> If all the above statements are correct, then why not do something like the
> present stream? We can make the secondary stream of decimal columns optional.
> If all the scales of a column are same as the scale in the footer, then we
> can just ignore it.
I think that is a valid case for suppressing that stream, since most people
using Decimal in SQL form will specify a consistent decimal size across all
values.
> Also, I think we can save more spaces by writing delta scales in the
> secondary stream, meaning that we can write (actualScale - scaleInFileFooter)
> instead of actualScale.
Integer columns should compress well without having to manually encode a delta
encoding there.
I was under the impression that the current scale folds neatly into the integer
encoding for RLE.
In my experiment, 1.9M values became 102 bytes, which is not nothing - but is
very small.
Column 1: count: 1920800 hasNull: false min: 1 max: 1920800 sum:
1844737280400
Column 2: count: 1920800 hasNull: false min: 1 max: 1920800 sum:
1844737280400
…
Stream: column 1 section DATA start: 7210 length 3178854
Stream: column 1 section SECONDARY start: 3186064 length 102
Stream: column 2 section DATA start: 3186166 length 5056
Encoding column 0: DIRECT
Encoding column 1: DIRECT_V2
Encoding column 2: DIRECT_V2
This is a Decimal(28,10), Bigint table.The part that matters is the DATA size
there, considering I inserted 1.9M sequential integers into this.

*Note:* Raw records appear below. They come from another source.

Simulation summary

formula & symmetry & system & theory & result \\
\hline
Y2ZrN3 & P-3m1 & (10-12) surface & DFT-r2SCAN & surface energy 1.27 J/m² \\
MgSb8 & R-3 & - & r2SCAN+rVV10 & density 6.44 g/cm³; energy above competing phases 99 meV/atom; cohesive energy 2.68 eV/atom; states at Fermi level 0.35 per eV per atom \\
ThCu2RaS4 & C2/m & - & DFT-r2SCAN & energy of formation -1.58 eV per atom \\
Ta2Ba4K3Cs3O12 & Cm & - & DFT-HSE06 & calculated band gap 3.96 eV \\
Sr3PtTi2O9 & C2/m & - & DFT-r2SCAN & net moment 0.00 μB per atom \\
Pt2Ir6B8IBr2 & P-1 & - & DFT-r2SCAN & energy of formation -0.26 eV per atom \\
monoclinic CoGe & - & - & DFT-r2SCAN & bulk modulus 169 GPa \\
Sr12GdBi11Cu12S36 & Pm & - & DFT-r2SCAN & energy of formation -1.13 eV per atom \\
Zr4Ti5N10 & C2/m & no spin & DFT-r2SCAN & volume 11.0 Å³ per atom \\
CoSc9Al2Ta3Nb9O48 & P1 & - & DFT-r2SCAN & volume 11.3 Å³ per atom \\
Ir6Y7 & R-3m & - & DFT-r2SCAN & shear modulus 51 GPa; Young's modulus 135 GPa \\
SrLaCuGaO5 & Cm & - & DFT-r2SCAN & bulk modulus 123 GPa \\
Ac2ScGaO6 & P21/c & - & DFT-r2SCAN & density 8.44 g/cm³; energy above competing phases -3 meV/atom; cohesive energy 6.47 eV/atom \\
Na4P2Se6 & P-1 & - & r2SCAN+rVV10 & density 3.34 g/cm³; cohesive energy 3.14 eV/atom \\
Ti5Bi2O13 & P-1 & - & DFT-HSE06 & calculated least direct gap 3.87 eV; calculated band gap with spin-orbit coupling 3.52 eV \\
Fe2PtGe & P4/mmm & - & DFT-r2SCAN & energy of formation -0.17 eV per atom \\
ZnAg2SiS4 & Pc & - & r2SCAN, without spin-orbit coupling, over all directions & mean electron mass 0.24 electron masses \\
RbZr2Ir3Pd2Al2As2 & P63/mmc & - & DFT-r2SCAN & calculated band gap 0.00 eV \\
Y5Lu6PbO18 & Pm & - & DFT-r2SCAN & volume 14.6 Å³ per atom \\
TiGeSi & Cmcm & (151) slab & DFT-r2SCAN & surface energy 1.40 J/m² \\
Co6O12H5 & P1 & - & r2SCAN+U & volume 7.3 Å³ per atom \\
TaTi4Ge3 & I4/mcm & - & DFT-r2SCAN & bulk modulus 151 GPa \\
pyrochlore Sn2La2O7 & - & - & r2SCAN+rVV10 & shear modulus 87 GPa; Young's modulus 223 GPa \\
alpha-Ga2O3 & - & interstitial H (H_i) & derived from HSE06, and from a hydrogen-like model (on r2SCAN's band mass), and from the study of a defect (r2SCAN, against HSE06's band edges) & formation energy of H⁺ at hydrogen's donor level 2.86 eV \\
Computed values

| Compound | Symmetry | Case | Theory | Remark | Defect formation enthalpy ΔH_f [eV] |
|---|---|---|---|---|---|
| tetragonal ordered Ge0.5Si2.5N4 | I-4 | neutral germanium-on-silicon antisite defect (site 2 of 2), 28-atom cell, chemical potentials of the pure elements | PBE | - | 2.46 |
| trigonal GeSi3C3Sn | P3m1 | neutral silicon-on-tin antisite defect, 32-atom cell, chemical potentials of the pure elements | r²SCAN | - | -1.98 |
| SnGe | R-3m | neutral Ge vacancy, 28-atom cell, Sn-rich | SCAN | doubtful: it includes the strain energy of another functional's geometry | 2.26 |
| rhombohedral CrAuO2 | R-3m | neutral chromium-on-gold antisite defect, 28-atom cell, chemical potentials of the pure elements | r²SCAN | doubtful: it includes the strain energy of another functional's geometry | -1.32 |
| hexagonal CuBi | P63/mmc | neutral copper-on-bismuth antisite defect, 32-atom supercell, Bi-rich conditions | r²SCAN | doubtful | 0.54 |
| InGaAsSb | Pm | neutral Sb vacancy (next to 1 Ga and 3 In), 32-atom cell, from the pure elements | PBE | doubtful | 1.35 |
| tetragonal InLiTe2 | P4/mmm | neutral tellurium vacancy (next to 4 In and 2 Li), 32-atom cell, chemical potentials of the pure elements | PBE | doubtful: it includes the strain energy of another functional's geometry | 0.69 |
| monoclinic HfSi7C8 | Pm | neutral silicon-on-carbon antisite defect (site 2 of 8), 32-atom cell, chemical potentials of the pure elements | r2SCAN+rVV10 | doubtful: it includes the strain energy of another functional's geometry | 4.27 |
| cubic AlSb | F-43m | neutral antimony vacancy, 32-atom supercell, Sb-rich conditions | PBEsol | - | 3.63 |
| In3Ga4AlP8 | Pm | neutral P vacancy (site 8 of 8), 32-atom cell, from the pure elements | PET-MAD-S 1.6 (machine-learned potential) | - | 3.05 |
| cubic Ga7Pd3 | Im-3m | neutral gallium vacancy (4-fold site), 40-atom supercell, Ga-rich conditions | PBEsol | doubtful | 1.68 |
| hexagonal MoTiS2Se2 | P-6m2 | neutral oxygen interstitial, 24-atom cell, chemical potentials of the pure elements | PBE+D3(BJ) | - | -1.66 |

DFT results

With HSE06 hybrid DFT, we obtain for Ag$_2$TeS$_3$ (Cc) a computed E$_g$ (direct) of 1.95 eV.
Calculations on V$_3$Ba$_2$O$_9$ (P2$_1$) with r2SCAN+U+rVV10 yield a largest site-resolved magnetic moment of 0.71 μ_B, a J$_s$ of 0.00 T and a magnetic energy difference ΔE = E$_{other}$ − E$_{FM}$ (lowest-energy other order) of -2 meV per magnetic atom.
With r2SCAN meta-GGA, we obtain for CuCo$_4$Ti$_3$ (R$\bar{3}$m) a G of 80 GPa and an elastic modulus (E) of 207 GPa.
Calculations on CuPtY (Cmcm) with r2SCAN+rVV10 yield a magnetization M of 0.00 Bohr magnetons per atom.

Computed values

Calculations on CaWO4 [I41/a] (-1.5% uniaxial strain along [001]) with r2SCAN yield a ΔE vs. the undeformed cell of 1.074 meV atom⁻¹ and a tension-positive uniaxial stress of -1.787 GPa.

First-principles data

MgSc2Al9 (P4/mmm) | PBEsol | density of states within about 0.4 eV of the Fermi level: 0.384 states/eV per atom
Ta4V2C3 (P3m1), Ta-site Hf (site 3 of 4), substitution level 1/16 | r²SCAN | density of states within about 0.4 eV of the Fermi level: 0.386 states/eV per atom
AuIn2Sn2Sb (R-3m), neutral vacancy on the In sublattice, supercell size: 24 atoms | PBEsol (remark: doubtful) | density of states within about 0.4 eV of the Fermi level: 0.490 states/eV per atom
ordered Hf0.75Ti0.25Se2 (P2/m), Se-site As (site 3 of 4), with 12.5% arsenic | r²SCAN+D3(BJ)-ATM | density of states within about 0.4 eV of the Fermi level: 0.241 states/eV per atom
ScPt2Zn (I4/mmm), neutral antisite Zn on the Sc sublattice, supercell size: 32 atoms | r²SCAN | density of states within about 0.4 eV of the Fermi level: 0.280 states/eV per atom
Ag3Al5 (P3m1), Al-site Zn (site 6 of 10), with 10% zinc | SCAN+rVV10 | density of states within about 0.4 eV of the Fermi level: 0.335 states/eV per atom
V3B2 (P4/mbm), vanadium-site In (6-fold site), substitution level 1/18 | PBEsol | density of states within about 0.4 eV of the Fermi level: 0.451 states/eV per atom
Ti6PdSb (Pm-3), Pd-site Ni, substitution level 1/4 | r²SCAN | density of states within about 0.4 eV of the Fermi level: 1.058 states/eV per atom
rock-salt ZrC (Fm-3m) | LDA+U+SOC | density of states within about 0.4 eV of the Fermi level: 0.157 states/eV per atom
ZrTi5C6 (C2/m), C-site N (site 1 of 2), substitution level 1/18 | HISS | density of states within about 0.4 eV of the Fermi level: 0.092 states/eV per atom
Ba8Pt5 (Amm2), neutral vacancy on the Ba sublattice (4-fold site), supercell size: 26 atoms | r²SCAN+SOC | density of states within about 0.4 eV of the Fermi level: 0.612 states/eV per atom
D024 TiPt3 (P6_3/mmc), Ti-site Sr (site 2 of 2), substitution level 1/12 | MS2 | density of states within about 0.4 eV of the Fermi level: 0.468 states/eV per atom
LaYOs4 (F-43m), neutral vacancy on the La sublattice, supercell size: 48 atoms | HSE06 | density of states within about 0.4 eV of the Fermi level: 0.811 states/eV per atom
TaIr5 (Cmmm), neutral Ir vacancy (site 2 of 3), 36-atom cell | r²SCAN+SOC | density of states within about 0.4 eV of the Fermi level: 0.684 states/eV per atom
AuTeH (P-1), neutral vacancy on the Au sublattice (2-fold site), supercell size: 36 atoms | r²SCAN+D3(BJ) | density of states within about 0.4 eV of the Fermi level: 0.130 states/eV per atom
Ag2Cu (P4/nmm) | r²SCAN+SOC | density of states within about 0.4 eV of the Fermi level: 0.277 states/eV per atom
First-principles data

compound  symmetry  theory  unsigned quadrupole coupling constant (QCC) of Na [MHz]  frequency of the uppermost Na NQR line [MHz]  EFG Vzz (Al) [×10²¹ V/m²]  asymmetry parameter η of the Al EFG tensor  unsigned quadrupole coupling constant (QCC) of Al [MHz]  frequency of the uppermost Al NQR line [MHz]
Rb2NaAlP2  Ibam  r2SCAN+rVV10  3.31  1.77  -0.169  0.93  0.600  0.161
Formula; Symmetry; lab value; Method; Remark; Formation energy per atom [eV per atom]
VSiGe; P3212; -; PBEsol; -; -0.40
MgSeO₄; I4̄; MgSeO4 (phase not stated): formation enthalpy -971.32 kJ/mol (powder, 298.15 K, solution calorimetry); RPA@r2SCAN; -; -1.57
InB₂As₂Sb; Imm2; -; r2SCAN+rVV10; doubtful: it includes the strain energy of another functional's geometry; 0.15
Li₃Ag₂AuAt₆; P31m; -; AM05; doubtful: it includes the strain energy of another functional's geometry; -0.66
Ba₃Sr; Pmm2; -; PET-OMAD-S (machine-learned potential); -; 0.01
D022 TaPt₃; I4/mmm; -; PBEsol; -; -0.73
Rb₂GeSeTe; P2₁/m; -; optB88-vdW; doubtful: it includes the strain energy of another functional's geometry; -0.81
BaHgIn₃; I4̄m2; -; LDA; doubtful: it includes the strain energy of another functional's geometry; -0.46
NbMoAl₆; P4/mmm; -; HSE06; -; -0.41
HfGa₂Al; I4/mmm; -; WC; -; -0.38
BiSbAlS₄I; Cm; -; rVV10; -; -0.72
ZrAuAg2; Pmm2; -; optB88-vdW; doubtful: it includes the strain energy of another functional's geometry; -0.20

Computed values

compound & symmetry & method & density ρ [g/cc] & energy relative to competing phases [meV per atom] & cohesive energy [eV atom⁻¹] \\
\hline
ordered Cs0.25Rb0.75CdCl3 & Pm, #6 & r²SCAN+rVV10 & 3.86 & 5 & 3.03 \\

DFT results

Task: estimate the DFT-PBE result for TiCoRu₃Si₁₀ (space group R3m).
Answer: density 5.113 g/cm³, mean distance to the nearest neighbour 2.410 Å, lattice constant a 3.733 Å, lattice constant c 55.77 Å and mean distance from the Ru site to its 8 nearest neighbours 2.471 Å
First-principles data

ordered Zr0.75Ti0.25Si in Pm was studied in PET-OMAD-S (machine-learned potential), where its lowest ω_opt(Γ) (< 0 if imaginary) equals 145.8 1/cm.
Ba4Cu2O3S3 in Cm was studied in MACE-MPA-0 (machine-learned potential), where its lowest ω_opt(Γ) (< 0 if imaginary) equals 29.22 1/cm.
Rh4NiCu (P3m1, no. 156) was studied in r²SCAN, where its formation energy equals 0.1 eV/atom.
Simulation summary

crystal	symmetry	theory	E_form [eV/atom]
GdHIF	R-3m	r2SCAN+rVV10	-2.26
La4NiRh3	Pmm2	DFT (r2SCAN)	-0.66
ScZrGe	I4/mmm	DFT (r2SCAN)	-0.73
Zr5Co2Cu	I4/mcm	DFT (r2SCAN)	-0.13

Computed values

When Bi1 Ce1 Pt1 (210) (space group F$\bar{4}$3m, No. 216) is calculated with r2SCAN meta-GGA, the E$_{surf}$ is 0.99 J/m2. When Hf2Hg (space group I4/mmm) is calculated with r²SCAN+rVV10, the magnetic moment per atom is 0.00 μ_B/atom.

crystal; symmetry; method; remark; result
Ca3Y3ScS8; R-3m, no. 166; r²SCAN; metallic, and in good metals electrons carry most of the heat; "bulk over shear modulus 1.51; longitudinal sound speed 6.26 km/s; transverse sound speed 3.71 km/s; mean sound speed 4.11 km/s; Debye temperature 431 K; minimum lattice thermal conductivity 0.94 W/(m K)"
CaMnSe2; R-3m, no. 166; r²SCAN; -; "electron mass (in the ab plane) 0.72 m_e; electron mass (along c) 0.68 m_e"
Fr2AsCl5; I4mm, no. 107; r2SCAN+rVV10; -; mean electron mass 1.90 m_e
NbNiAu; C2/m; r²SCAN; -; "absorption of a small sphere in water (400 to 700 nm) 11 μm²/μm³; absorption of a small sphere in water (700 to 1350 nm) 4.1 μm²/μm³"
TlIBr2; R-3m; r2SCAN+rVV10; -; "mean Bader charge (Tl) 0.70 e; mean Bader charge (I) 0.22 e; mean Bader charge (Br) -0.46 e"
Yb2Ga; Pnma; r²SCAN; -; "absorption of a small sphere in water (400 to 700 nm) 19 μm²/μm³; absorption of a small sphere in water (700 to 1350 nm) 5.8 μm²/μm³"
NbCoGa; P6_3/mmc, no. 194; r²SCAN; -; "states at the Fermi level per eV per atom of its element (Nb 4d) 0.74; states at the Fermi level per eV per atom of its element (Co 3d) 0.67; states at the Fermi level per eV per atom of its element (Ga 4s) 0.017; states at the Fermi level per eV per atom of its element (Ga 4p) 0.24"
bismuth diselenide (BiSe2); C2/m, no. 12; r2SCAN+rVV10; -; mean electron mass 0.30 m_e
copper(II) tantalate (CuTa2O6); C2/m, no. 12; r²SCAN; -; net moment 0.00 μB/atom
La3Rh4Ge2; C2/m; r²SCAN; -; "nearest neighbours (Rh–Ge) 2.43 Å; nearest neighbours (La–Rh) 3.00 Å"
K8TiP4; Fd-3m, no. 227; r2SCAN+rVV10; -; "energy above hull 0.0 meV/atom; cohesive energy 2.61 eV/atom; density 1.95 g/cm³"
C15H17ClO; P21; r2SCAN+rVV10; -; "nearest neighbours (C–H) 1.08 Å; nearest neighbours (C–O) 1.23 Å; nearest neighbours (C–C) 1.35 Å; nearest neighbours (C–Cl) 1.74 Å"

First-principles data

Crystal  Symmetry  System  Theory  Remark  Result
Y6NiGa3Ge2  P21/m  -  r²SCAN  -  density 5.69 g/cm³; energy above competing phases 41 meV/atom; cohesive energy 4.59 eV/atom; states at Fermi level 0.56 per eV per atom
MgZnSe2  Pna21  (210) surface  r2SCAN+rVV10  -  surface energy 0.54 J/m2
LiAlCr₃VO₈  R3m, no. 160  -  r2SCAN+U  -  density 4.41 g/cm³; energy above competing phases 8 meV/atom
Mg15NiO16  P42/mmc  (210) surface, no spin  r²SCAN  perhaps lowered by a distortion  surface energy 0.09 J/m2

Simulation summary

Crystal & Symmetry & Functional & Remark & Net moment [μB per atom] \\
\hline
FeAg3 & Pm-3m & PBEsol & not the ground state & 0.75 \\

Calculated properties

Compound & Symmetry & System & Theory & Result \\
\hline
Ba4InTaO8 & No. 65 & holes & r²SCAN + spin-orbit coupling & absolute Seebeck coefficient S(T = 900 K) at doping level N = 1e+18 cm⁻³ 860 μV/K; absolute Seebeck coefficient S(T = 900 K) at doping level N = 1e+19 cm⁻³ 662 μV/K; absolute Seebeck coefficient S(T = 900 K) at doping level N = 1e+20 cm⁻³ 464 μV/K; absolute Seebeck coefficient S(T = 900 K) at doping level N = 1e+21 cm⁻³ 270 μV/K \\
BaAsSe2 & No. 5 & - & r²SCAN and r²SCAN+rVV10 & highest polar longitudinal optical phonon frequency 265 cm^-1 \\
La3MnFeS7 & No. 173 & - & r²SCAN and HSE06 & highest polar longitudinal optical phonon frequency 394 cm^-1 \\
CuGaGeTe4 & I-4 & - & r²SCAN+rVV10 & copper phonon band centre 126 cm^-1; gallium phonon band centre 161 cm^-1; germanium phonon band centre 178 cm^-1; tellurium phonon band centre 108 cm^-1 \\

The same data as bigint is only 5056 bytes.
The SECONDARY seems to be compress pretty tight, however, as you mention it is
completely unnecessary & can be suppressed when it is all the same.
A better decimal encoding is badly needed, to get the best out of this, the
breaking change should also tackle DATA - experiments and ideas would be
appreciated.
Cheers,
Gopal